Now they do something which is not good for us. They define asyncSeq inside the module to define the higher level functionality as extension methods later. One example is the emitEnumerator function. We cannot create an instance, because we don’t know the paramter. But wait we already have an this (x) reference to ourself. What if we use that?

  member x.emitEnumerator (ie: IDelayedEnumerator<'b, 'T>) = x {
      let! moven = ie.MoveNext() 
      let b = ref moven 
      while b.Value.IsSome do
          yield b.Value.Value 
          let! moven = ie.MoveNext() 
          b := moven }

And again it compiles! This is crasy. With this (!) we can easily port the rest of the functionality.

Now we just need to extend the regular builder with the async for. But this is straightforward as well:

[<AutoOpen>]
module DelayedSeqExtensions =
  // Add asynchronous for loop to the 'async' computation builder
  type ConcreteDelayedBuilder<'b> with
    member internal x.For (seq:DelayedSeq<'b, 'T>, action:'T -> IDelayed<'b, unit>) =
      let seqBuilder = DelayedSeqBuilder(x)
      seq |> seqBuilder.iterDelayedData action 

We can define the final functionality by using both builders. But wait there is one more problem. When we define extension methods for the DelayedSeqBuilder<'b> type we cannot access the underlying builder parameter anymore. So lets add a property to access it:

type DelayedSeqBuilder<'b>(builder : ConcreteDelayedBuilder<'b>) =
  // ... 
  member x.Builder = builder
// ...
[<AutoOpen>]
module DelayedSeqExtensions =
  // ...
  type DelayedSeqBuilder<'b> with
    member x.tryLast (source : DelayedSeq<'b, 'T>) = x.Builder { 
        use ie = source.GetEnumerator() 
        let! v = ie.MoveNext()
        let b = ref v
        let res = ref None
        while b.Value.IsSome do
            res := b.Value
            let! moven = ie.MoveNext()
            b := moven
        return res.Value }

And we can finaly create the computation builder instances:

  let delayedSeq = new DelayedSeqBuilder<_>(delayed)

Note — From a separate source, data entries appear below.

# Properties predicted by machine learning for known or invented materials (not calculations)

According to ML-r2SCAN with HSE06's shift, Al$_2$O$_3$-P$_2$O$_5$-HfO$_2$-TiO$_2$ glass (12.4 mol% P$_2$O$_5$, 12.4 mol% HfO$_2$ and 10.6 mol% TiO$_2$, balance Al$_2$O$_3$) (remark: a learned potential made the glass; this method failed a lab check) has a predicted optical band gap (Tauc) of 4.44 eV.
According to ML-r2SCAN with HSE06's shift, amorphous Ta84B16 oxide (remark: a learned potential made the glass; this method failed a lab check) has a predicted optical band gap (Tauc) of 4.72 eV.
According to ML-r2SCAN with HSE06's shift, Se$_{72}$Sb$_{23}$Ge$_5$ glass (remark: a learned potential made the glass; this method failed a lab check) has a predicted optical band gap (Tauc) of 1.31 eV.
At the ML-r2SCAN with HSE06's shift level, amorphous Si60Al21Nb19 oxynitride with 19% N (remark: a learned potential made the glass; this method failed a lab check) shows a predicted optical band gap (Tauc) of 3.92 eV.
At the ML-r2SCAN with HSE06's shift level, Y$_{0.52}$Al$_{0.48}$O$_{0.44}$N$_{0.71}$ glass (remark: a learned potential made the glass; this method failed a lab check) shows a predicted optical band gap (Tauc) of 3.45 eV.
At the ML-r2SCAN with HSE06's shift level, Bi$_2$O$_3$-PbO-BaO glass (36.1 mol% Bi$_2$O$_3$ and 20.4 mol% BaO, balance PbO) (remark: a learned potential made the glass; this method failed a lab check) shows a predicted optical band gap (Tauc) of 2.84 eV.
According to ML-r2SCAN with HSE06's shift, Hf$_{0.96}$Al$_{0.04}$O$_{0.95}$N$_{0.69}$ glass (remark: a learned potential made the glass; this method failed a lab check) has a predicted optical band gap (Tauc) of 3.39 eV.
According to ML-r2SCAN with HSE06's shift, B$_{0.77}$Al$_{0.23}$O$_{0.86}$N$_{0.42}$ glass (remark: a learned potential made the glass; this method failed a lab check) has a predicted optical band gap (Tauc) of 5.36 eV.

And for our python use case:

  let python = ConcreteDelayedBuilder(pythonConv)
  let pythonSeq = DelayedSeqBuilder(python)

What have we done here:

It’s really sad that we cannot define the DelayedSeqBuilder more generically. I’m pretty sure that would be usable for some exting computation builders as well. Maybe there is something we can do with type providers here ;).

This is all for now :). You can use this in your code via nuget. Of course the code is on github.